Actually being able to fold a hand is a critically under appreciated skill. Changing your mind is a cardinal sin in America. Every business guy I've met, the failures and the outrageous successes, have all acted the same: flat out confident whether they knew what they were doing or not. I believe an exec who was introspective and open about his ignorance would be kicked to the curb. I consider this blind reliance on people who appear to know what they're doing a sad evolutionary weakness.

I respect guys like George Soros, who can change their mind at an instant and admit just how fragile their knowledge is. The opposite would be Geoffrey Chew, struggling to make his S-Matrix theory work for years and years in the face of ideas that didn't require extensive modifications to fit empirical data. My theory: do what the crowd won't do: in this case, admit when I'm wrong then change direction.

Wednesday, February 6, 2008

What happens when too much money chases a fixed number of stocks? Is the result an inevitable crash? Everyone can't do well at the same time can they?

Tuesday, February 5, 2008

Completely Useless Speculation

It would've been interesting if the European Union would've mandated the adoption of a common language as a prerequisite to adopting the Euro. (English is an obvious candidate, but there would've been an uproar among people fearful of losing their culture.) Something similar to how Indonesia declared market Malay as their national language to unite thousands of islands with their own languages.

Damned interesting books

The Black Swan and Fooled by Randomness by Nicholas Nassim Taleb are the most interesting nonfiction I think I've ever read.

Monday, January 21, 2008

Random thought of the day

I think Mexican ninjas would've been sweeter than Japanese ones.
Launching a startup is one of the most mentally unhealthy things you can do. (Especially alone.) All your fear and inadequacies sit there and stare back at you and say, "How you gonna pull this off, fuckface?" I've wanted to quit, but I have to finish now. I don't even care if I lose money now, I've got to finish.

Thursday, January 10, 2008

Years of experience in the industry is a poor indicator for how much somebody can actually accomplish. What matters is how many of those moments were focused, and is the stuff you're learning useful for the future.

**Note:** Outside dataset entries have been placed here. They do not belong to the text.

Simulation summary

Formula	Symmetry	Case	Functional	Volume [Å³ per atom]
KGaSiS4	I-4	I-4 order with 100% unlike pairs	SevenNet-l3i5 (machine-learned potential)	26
Simulation summary

With DFT-LDA, we obtain for a Te_Bi× center (site 1 of 2) in InBi4Te7 in P-3m1, trigonal (supercell size: 36 atoms, reference: pure elements) (remark: doubtful: it includes the strain energy of another functional's geometry) a defect formation energy of 0.75 eV.
With r²SCAN, we obtain for Pt substituting for B in zinc-blende BP in F-43m (1 in 27) (remark: doubtful) a substitution energy of 3.15 eV.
| crystal | symmetry | case | functional | result |
|---|---|---|---|---|
| Ti2VCo3 | P-3m1, #164 | - | r2SCAN | size of the V NMR quadrupolar coupling CQ 0.545 MHz; frequency of the uppermost V NQR line 0.117 MHz |
| AgCl2 | C2/m, #12 | - | r²SCAN+rVV10 | electron effective mass along the c axis 2.2 mₑ; me* along b 3.8 mₑ |
| Pd2Cu2Al3 | R-3m, #166 | - | r2SCAN | interband ε2 at 3 eV 12; interband ε2 at 5 eV 6.8 |
| Sr2GdCu2GaO7 | Ima2, #46 | Gd-155 Moessbauer spectrometry | r2SCAN | δ(Gd) relative to the SmPd3 source 0.56 mm/s; electric quadrupole interaction parameter eQV_zz for gadolinium -2.91 mm/s; Vzz at the Gd nucleus -6.60 ×10²¹ V/m²; gadolinium electric field gradient (EFG) asymmetry parameter 0.18 |
| MgAu12In3 | P4/mmm, #123 | - | r2SCAN | PDOS(EF) of gold 5d orbitals per eV per atom of Au 0.096; PDOS(EF) of indium 5s orbitals per eV per atom of In 0.14; PDOS(EF) of indium 5p orbitals per eV per atom of In 0.47 |
| BaPd2As2 | P21/m, #11 | - | r2SCAN | volume-normalised absorption cross-section of a small spherical particle in water over 400–700 nm 29 μm²/μm³; volume-normalised absorption cross-section of a small spherical particle in water over 700–1350 nm 6.8 μm²/μm³ |
| Ta3Rh2Pt3 | Immm, #71 | - | r2SCAN | interband ε2 at 3 eV 20; interband ε2 at 5 eV 12 |
| C17H13N3O | P-1, #2 | - | r²SCAN+rVV10 | hull distance 252 meV per atom; cohesive energy (E_coh) 5.25 eV/atom; ρ 1.40 g/cc |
Simulation summary

crystal; symmetry; method; bulk modulus B [GPa]
La4Zn3Al; R-3m; r2SCAN; 48
InAl2C; P63/mmc; r2SCAN; 108
Y4C2F; Imma; r2SCAN; 84
Sn5O6; P21/c; r2SCAN+rVV10; 34
Mg3HfPt12; P4/mmm; r2SCAN; 216
VCo2Rh; P4/mmm; r2SCAN; 207
ErZrSb; I4/mmm; r2SCAN; 84
double perovskite Cs2NaBiCl6; -; r2SCAN+rVV10; 24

And if you're 3 or 4 times more productive and useful than another employee in your field, no company will ever pay you 3 or 4x what that other employee makes. The only way out of a company not valuing you accurately is starting your own company.

Wednesday, January 9, 2008

Asstastic Countrywide

I'm getting the following message trying to transfer money from my savings account at Countrywide Bank:

Our online banking system is currently unavailable. We apologize for any inconvenience this may cause. Please try again later.


I read on Paul Kedrosky's blog that the entire financial sector is being cluster bombed in order to scare out rumors that a large financial company is filing for bankruptcy protection, with Countrywide stock down 28%. I had to make sure Countrywide still has FDIC protection this morning (imagine if any bank ever lost it; the run on the bank would be catastrophic! I should know more about the protocol for losing FDIC coverage...) Countrywide is even putting press release style messages above my account info, saying that their business is actually looking up, which of course erodes my confidence further.

Tuesday, January 8, 2008

One nice thing about working alone...

is that I can start dancing during the workday if Justin Timberlake commands it.

Monday, January 7, 2008

When programs make you look dumb

I normally attempt to take responsibility for all my actions (or at least I like to fantasize that I do), but if a program allows me to make a single mistake, I consider it the failure of the program (and it's my failure if I wrote that program). I recently wrote on my own facebook wall accidentally, if your first instinct is to say, "wow, you're not that smart", your attitude is holding back progress in software.

Saturday, January 5, 2008

Google maps for grocery stores

My dad wants Google Maps for grocery stores. You should be able to type in your shopping list and have the quickest route through the store printed out for you.

The dried sweetened hibiscus flowers...

from Trader Joe's are tasty

wtf?!

Slavery was legal in Saudi Arabia until 1962!